For the next two decades, Vierny shot every Resnais film except Je t'aime je t'aime and Providence, establishing a rapport that Resnais found invaluable. Vierny is so quick, Resnais has commented, that simply the way the director looks through his viewfinder tells Vierny and his operator Philippe Brun which lens and framing he has chosen. Vierny also lit Belle de jour for Buñuel, Baxter, Vera Baxter for Marguerite Duras, and a variety of low-budget films, including The Hypothesis of the Stolen Painting and others for Paris-based Chilean Raul Ruiz, which suggest his continuing interest in maverick filmmaking. Many of these, especially the Ruiz productions with their discontinuous narratives and use of colour effects and filters, have been sporadically brilliant, but they lack the intensity of Vierny's best work. He did not enter into another long-term relationship with any director until his films with Peter Greenaway.

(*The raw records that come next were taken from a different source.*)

{"compound": "NiCo₃Si₈", "space_group": "#221", "method": "rSCAN", "average DOS within approximately ±0.4 eV of the Fermi level [states/eV per atom]": 0.247}
{"compound": "zinc-blende GaN", "space_group": "F-43m", "system": "(110) surface, 7.9 Å film", "method": "LDA", "ionization potential (IP) [eV]": 6.02, "experimental value": "GaN (P63mc): ionisation energy 7.5 eV (p-type; sum of electron affinity and band gap)"}
{"compound": "magnesium oxide", "method": "CHGNet 0.3.0 (machine-learned potential)", "incompressibility [GPa]": 127, "experimental value": "bulk modulus 163 GPa (periclase)"}
{"compound": "Al₂InBP₄", "space_group": "#156", "method": "r²SCAN", "E_f [eV/atom]": -0.30}
{"compound": "(11-20)-oriented AuPd surface", "space_group": "#166", "system": "9.9 Å film", "method": "GGA-PBEsol", "average nearest-neighbour interatomic distance [Å]": 2.740, "distance between the top and bottom atomic planes of the slab [Å]": 8.389, "smallest interatomic separation [Å]": 2.697}
{"compound": "ScAu2", "system": "(001) film, about 13 Å thick, with Ag for the outermost Au", "method": "GGA-PBE", "remark": "doubtful", "average DOS within approximately ±0.2 eV of the Fermi level [states/eV per atom]": 0.579}
{"compound": "ZnMgO₂", "space_group": "#166", "system": "Ag_{Zn} defect, 1 in 7", "method": "LDA", "lattice parameter a [Å]": 2.995, "c [Å]": 14.55, "mean distance between the dopant and its 6 nearest neighbours [Å]": 2.232, "ΔV_atom/V_atom [%]": 2.199}
{"compound": "(11-20)-oriented InAlSbBi surface", "space_group": "#160", "system": "6.9 Å film", "method": "PET-OMat-S (machine-learned potential)", "surface formation energy [J/m²]": 0.37}
{"compound": "(100)-oriented Pt₂GeSi surface", "space_group": "#31", "system": "5.5 Å film", "method": "GGA-PBE", "average nearest-neighbour interatomic distance [Å]": 2.428, "distance between the top and bottom atomic planes of the slab [Å]": 3.833, "smallest interatomic separation [Å]": 2.387}
{"compound": "Hf₆O", "space_group": "#163", "method": "LDA", "average DOS within approximately ±0.4 eV of the Fermi level [states/eV per atom]": 0.633}
{"compound": "(11-20)-oriented GaInPAs surface", "space_group": "#160", "system": "4.1 Å film", "method": "revPBE+D3(BJ)", "ionization potential (IP) [eV]": 5.28}
{"compound": "Zn₈S₇Se", "space_group": "#156", "method": "PBEsol+D3(BJ)", "calculated width of the largest electronic gap close to EF [eV]": 1.822, "calculated E_LUMO − E_HOMO [eV]": 1.822}
{"compound": "Pb₅Se₄Te", "space_group": "#12", "system": "neutral V_{Se} defect (site 1 of 2), 30-atom cell, from the pure elements", "method": "LDA", "E_form [eV]": 2.24}
{"compound": "In₆Sb₂AsP₃", "space_group": "#157", "method": "SevenNet-0 (machine-learned potential)", "Hill-averaged shear modulus GH [GPa]": 14.06, "Young's modulus (Voigt–Reuss–Hill average) [GPa]": 37.83, "Γ-point frequency of the computational cell's topmost phonon branch [cm⁻¹]": 287.5, "mixing energy relative to In₂AsP and In₂SbP in the P3m1 structure [meV per atom]": 1.755, "VRH Poisson's ratio": 0.345, "HV (empirical estimate) [GPa]": 2.124}
{"compound": "MoSeTe", "space_group": "#160", "system": "nanosheet, 3 layers", "method": "LDA", "remark": "doubtful", "electron affinity χ [eV]": 5.42}
{"compound": "InAlCdO₄", "space_group": "#74", "method": "revTPSS", "calculated band gap Eg [eV]": 1.37}
{"compound": "Ti2NbN3", "space_group": "Immm", "system": "(001) surface, 18.3 Å film", "method": "GGA-PBE", "average DOS within approximately ±0.2 eV of the Fermi level [states/eV per atom]": 0.445}
{"compound": "ZnMg₂O₃", "space_group": "#10", "system": "Li_{Zn} defect, 1 in 8", "method": "r²SCAN", "net spin magnetization integrated over the cell [Bohr magnetons]": 1, "maximum atom-resolved spin moment [Bohr magnetons]": 0.085}
{"compound": "AlGa3P4", "space_group": "P-43m", "method": "r2SCAN+D3(BJ)", "calculated band gap Eg [eV]": 1.91}
{"compound": "Sc2InN3", "space_group": "P-3m1", "system": "neutral N vacancy (site 4 of 4), 36-atom cell, from the pure elements", "method": "GGA-PBE", "E_form [eV]": 1.20}
{"compound": "(010)-oriented Al₂AsSb surface", "space_group": "#8", "system": "5.3 Å film", "method": "GGA-PBEsol", "average nearest-neighbour interatomic distance [Å]": 2.678, "distance between the top and bottom atomic planes of the slab [Å]": 3.673, "smallest interatomic separation [Å]": 2.624}
{"compound": "(110)-oriented CoRuSi₂ surface", "space_group": "#123", "system": "8.2 Å film", "method": "GGA-PBE", "average nearest-neighbour interatomic distance [Å]": 2.379, "distance between the top and bottom atomic planes of the slab [Å]": 6.239, "smallest interatomic separation [Å]": 2.273}
{"compound": "(100)-oriented zirconium silicate surface", "space_group": "#119", "system": "9.3 Å film", "method": "GGA-PBEsol", "average nearest-neighbour interatomic distance [Å]": 1.812, "distance between the top and bottom atomic planes of the slab [Å]": 8.255, "smallest interatomic separation [Å]": 1.642}
{"compound": "Li3LaCSe", "space_group": "P3m1", "system": "(11-20) surface, 4.0 Å film", "method": "SevenNet-0 (machine-learned potential)", "surface formation energy [J/m²]": 0.38}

Fascinated with painting and anxious to instill some of the same values into his films as he finds in artists like Vermeer, Greenaway is a challenging collaborator for any lighting cameraman, particularly one like Vierny who shares his taste for saturated colours and low light. Their work together on films like Drowning By Numbers and The Cook, the Thief, His Wife and Her Lover, most of which are shot at night and involve intricate tracking shots through semidarkness, is rich and distinctive. At the same time, Vierny adapted with relative ease to the baroque extravagance of Greenaway's Prospero's Books, a flamboyant adaptation of Shakespeare's The Tempest, which employed the new technology of digital manipulation to render the cinema image as a page of illuminated manuscript in constant and inventive change. Indeed, throughout the 1990s Vierny more than ably served as Greenaway's house cinematographer. (His lone non-Greenaway credit from 1986's A Zed and Two Noughts through the end of the century is Irene Jouannet's Dormez, je le veux.) His images in The Baby of Macon and The Pillow Book are especially resplendent; viewing the latter (the story of a young Japanese woman who develops an appetite for having her body painted) is equal to watching a moving canvas.
Vierny, however, rejects photographic richness for its own sake. "My satisfaction is that the photography is not remarked on too much for itself," he has said. To underline his preference for atmosphere over formal perfection Vierny boasts that he uses neither viewfinder nor light meter. The light meter, he says, is "an instrument that measures essentially the quantities of light, and that doesn't correspond to the feelings I have about my work. What is the use of measuring? The meter will only verify that it's right." Such confidence would be arrogant in any lighting cameraman who had not proved, as Vierny has, his absolute mastery of the art.